● Text section
Thread: old_snapshot_threshold allows heap:toast disagreement

old_snapshot_threshold allows heap:toast disagreement

From
Robert Haas
Date:
On Thu, Jul 21, 2016 at 12:06 PM, Robert Haas <robertmhaas@gmail.com> wrote:
> On Wed, Jul 20, 2016 at 9:15 PM, Noah Misch <noah@leadboat.com> wrote:
>> This PostgreSQL 9.6 open item now needs a permanent owner.  Would any other
>> committer like to take ownership?  If this role interests you, please read
>> this thread and the policy linked above, then send an initial status update
>> bearing a date for your subsequent status update.  If the item does not have a
>> permanent owner by 2016-07-24 02:00 UTC, I will resolve the item by reverting
>> commit 848ef42 and followups.
>
> I will adopt this item.  I will provide an initial patch for this
> issue, or convince someone else to do so, within one week.  Therefore,
> expect a further status update from me on or before July 28th.  I
> expect that the patch will be based on ideas from these emails:
>
> https://www.postgresql.org/message-id/1AB8F80A-D16E-4154-9497-98FBB164253D@anarazel.de
> https://www.postgresql.org/message-id/20160720181213.f4io7gc6lyc377sw@alap3.anarazel.de

Here is a patch.  Please review.  I'm not suffering from an
overwhelming excess of confidence that this is correct.  In
particular, I'm concerned about the fact that there isn't always a
registered snapshot - if you make it ERROR out when that happens
instead of doing what it actually does, the regression tests fail in
CLUSTER and CREATE VIEW.  Also, I wonder why it's right to use
pairingheap_first() instead of looking at the oldest snapshot on the
active snapshot stack, or conversely why that is right and this is
not.  Or maybe we need to check both.

The basic principle of testing both MVCC and TOAST snapshots for
snapshot-too-old problems seems sound.  Furthermore, it seems clear
enough that if we're ever looking up a datum in the TOAST table whose
xmin is no longer included in our MyPgXact->xmin, then we're
vulnerable to having TOAST chunks vacuumed away under us even without
snapshot_too_old enabled.  But there's a bit of spooky action at a
distance: if we don't see any snapshots, then we have to assume that
the scan is being performed with a non-MVCC snapshot and therefore we
don't need to worry.  But there's no way to verify that via an
assertion, because the connection between the relevant MVCC snapshot
and the corresponding TOAST snapshot is pretty indirect, mediated only
by snapmgr.c.  It's a bit like a 9-1-1 operator (or whatever your
local emergency number is) saying "hey, thanks for calling.  if I
don't hear back from you about this issue again, I'll just assume
everything's OK."  That might actually the correct approach in some
cases, but it certainly comes with a bit of risk.

● Aim of the task
Using the thread on old_snapshot_threshold, answer the following:
1. Which commit did Noah Misch say he would revert, along with its followups, if the item had no permanent owner by the deadline?
2. By what date did Robert Haas say a further status update should be expected from him?
3. In which two places do the regression tests fail if the code is made to ERROR out when there is no registered snapshot?

● Given information

model's main runs, so any that stays shuts the face, and limits the growth by assumption. A lack of deposition by the precursor alone, or a window's upper end, is therefore no sign that it's stable. In the other limit, if its carbon can also become graphite with no barrier, which may be too easy, the precursor alone first goes on depositing at 175 °C in rev-vdW-DF2. Only bare C atoms and chains become graphite, so any other fragments can jam the face, and delay that by over 100 K. At 350 °C in rev-vdW-DF2; 350 °C in optB88-vdW, where no growth is given, Mo starts to deposit within 200 more cycles, though perhaps not as the pure film. A functional was run so long at one temperature at most, so growth may start late at others too. Near or below the simulated amounts of C* and O*, DFT's layers rebuild the face or react, so their saturation is unsure, and a real face may go on reacting. Whether rev-vdW-DF2 has a window rests on which adsorbates are assumed to crowd each other.", "rev-vdW-DF2": {"outcomes": {"50 to 125 °C": "no growth of Mo, with solid MoC favoured", "150 to 350 °C": "no growth of Mo, with solid C favoured", "375 to 650 °C": "self-limited growth"}, "°C": [100, 150, 200, 250, 300, 350, 400], "Mo in a cycle": [0, 0, 0, 0, 0, 0, 1.5], "Mo from the precursor alone, with no sink for its carbon": [0, 0.0052, 0, 0, 0, 0, 0], "Mo from the precursor alone, if its residues can form solids, and its carbon graphite, with no barrier": [0, 0.03, 0.83, 2.3, 10, 120, 1100], "C left in broken ligands by its first dose": [9.5, 11, 12, 13, 12, 12, 12], "at_350_°C_where_the_cycles_give_no_growth": {"left_on_each_nm2": {"O*": 8.4, "C2*": 7.6, "C*": 0.36}, "Mo in a cycle, as the mean of the last 20 of 200 more": 1.5}}, "r²SCAN+rVV10": {"outcomes": {"50 to 75 °C": "no growth of Mo, with solid C favoured", "100 to 125 °C": "no growth of Mo, with solid MoC favoured", "150 to 200 °C": "no growth of Mo, with solid MoO2 favoured", "225 to 325 °C": "self-limited growth, with solid MoO2 favoured", "350 to 650 °C": "self-limited growth"}, "°C": [100, 150, 200, 250, 300, 350, 400], "Mo in a cycle": [0, 0, 0.045, 1.1, 1.5, 1.6, 1.6], "Mo from the precursor alone, with no sink for its carbon": [0, 0, 0.0069, 0, 0, 0, 0], "Mo from the precursor alone, if its residues can form solids, and its carbon graphite, with no barrier": [0, 0, 0.082, 1.1, 1.9, 6.4, 63], "C left in broken ligands by its first dose": [9.3, 9.6, 11, 12, 12, 12, 12], "at_200_°C_where_the_cycles_give_no_growth": {"left_on_each_nm2": {"O*": 18, "H*": 8.6, "C*": 4.0, "CCO*": 1.7}, "most_limiting_step": "HCOOH* → COOH* + H*, in the dose and purge of HCOOH. Its barrier on the bare face is 0.30 eV. Made ten times faster both ways, it raises the growth a few cycles later from 0.045 to 0.073, the most of 31 tried that pile up no residue. Over the last 20 of 200 more cycles the mean growth is 0.074 with that haste, and 0.044 without."}}, "optB88-vdW": {"outcomes": {"50 to 350 °C": "no growth of Mo, with solid C favoured", "375 to 650 °C": "self-limited growth"}, "°C": [100, 150, 200, 250, 300, 350, 400], "Mo in a cycle": [0, 0.0061, 0, 0, 0, 0, 1.7], "Mo from the precursor alone, with no sink for its carbon": [0, 0, 0.012, 0, 0, 0, 0], "Mo from the precursor alone, if its residues can form solids, and its carbon graphite, with no barrier": [0, 0, 0.17, 2.2, 6.8, 60, 500], "still_changing_in_the_last_cycle": "150 to 175 °C", "C left in broken ligands by its first dose": [13, 13, 13, 13, 13, 12, 12], "at_350_°C_where_the_cycles_give_no_growth": {"left_on_each_nm2": {"O*": 8.2, "C2*": 8.0, "C*": 0.12}, "Mo in a cycle, as the mean of the last 20 of 200 more": 1.6}}, "RPBE": {"outcomes": {"50 to 150 °C": "no growth of Mo, with solid Mo2C favoured", "175 to 550 °C": "no growth of Mo, with solid C favoured", "575 to 650 °C": "self-limited growth"}, "°C": [100, 150, 200, 250, 300, 350, 400], "Mo in a cycle": [0, 0, 0.0075, 0, 0, 0, 0], "Mo from the precursor alone, with no sink for its carbon": [0, 0, 0.0079, 0.0053, 0, 0, 0], "Mo from the precursor alone, if its residues can form solids, and its carbon graphite, with no barrier": [0, 0, 0.0097, 0.24, 2.3, 5.1, 4.6], "still_changing_in_the_last_cycle": "200 °C", "C left in broken ligands by its first dose": [13, 13, 13, 13, 13, 13, 13], "at_400_°C_where_the_cycles_give_no_growth": {"left_on_each_nm2": {"C2*": 5.7, "C*": 1.1}}}, "rev-vdW-DF2, if every adsorbate crowds every other": {"50 to 275 °C": "no growth of Mo, with solid C favoured", "300 to 450 °C": "no growth of Mo", "475 to 650 °C": "no growth of Mo, with solid MoO2 favoured"}}, "one_simulated_cycle": {"about": "Cycle 11 of rev-vdW-DF2's simulation at 400 °C, on each nm². Only the largest amounts are given.", "doses": [{"dose": "Mo(C6H6)2", "gases_given_off_less_taken_up": {"H2(g)": 9.2, "CO(g)": 6.9, "CO2(g)": 1.7, "Mo(C6H6)2(g)": -1.5, "C6H6(g)": 0.029}, "left_after_its_purge": {"O*": 11, "C*": 6.0, "C2*": 1.9}}, {"dose": "HCOOH", "gases_given_off_less_taken_up": {"HCOOH(g)": -15000000, "H2(g)": 15000000, "CO2(g)": 15000000, "CO(g)": 32, "H2O(g)": 2.3}, "left_after_its_purge": {"O*": 22}}]}, "simulated_window_up_to_400_°C": {"rev-vdW-DF2": "375 to 400 °C", "r²SCAN+rVV10": "350 to 400 °C", "optB88-vdW": "375 to 400 °C", "RPBE": "none", "agreement": "The functionals disagree on whether there is one.", "rev-vdW-DF2, if every adsorbate crowds every other": "none", "what the precursor's own deposition leaves of each window if its carbon can also become graphite with no barrier": {"rev-vdW-DF2": "none", "r²SCAN+rVV10": "none", "optB88-vdW": "none"}, "caveat": "Within rev-vdW-DF2's window, a long dose of the precursor by itself favours solid C. It might go on decomposing on that solid, which the model can't show, so a real window may end far lower.", "solids_within_a_cycle": "At 400 °C rev-vdW-DF2 favours solid C after Mo(C6H6)2, by 0.42 eV an atom; and MoO2 after HCOOH, by 0.60 eV an atom. The model keeps such atoms on top, for another dose to remove, so a real film may be less pure, or that solid.", "self-limited growth, without the window's other conditions": {"rev-vdW-DF2": "375 to 400 °C", "r²SCAN+rVV10": "225 to 400 °C", "optB88-vdW": "375 to 400 °C", "RPBE": "none"}}}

● Answer below
1. Commit 848ef42
2. On or before July 28th
3. CLUSTER and CREATE VIEW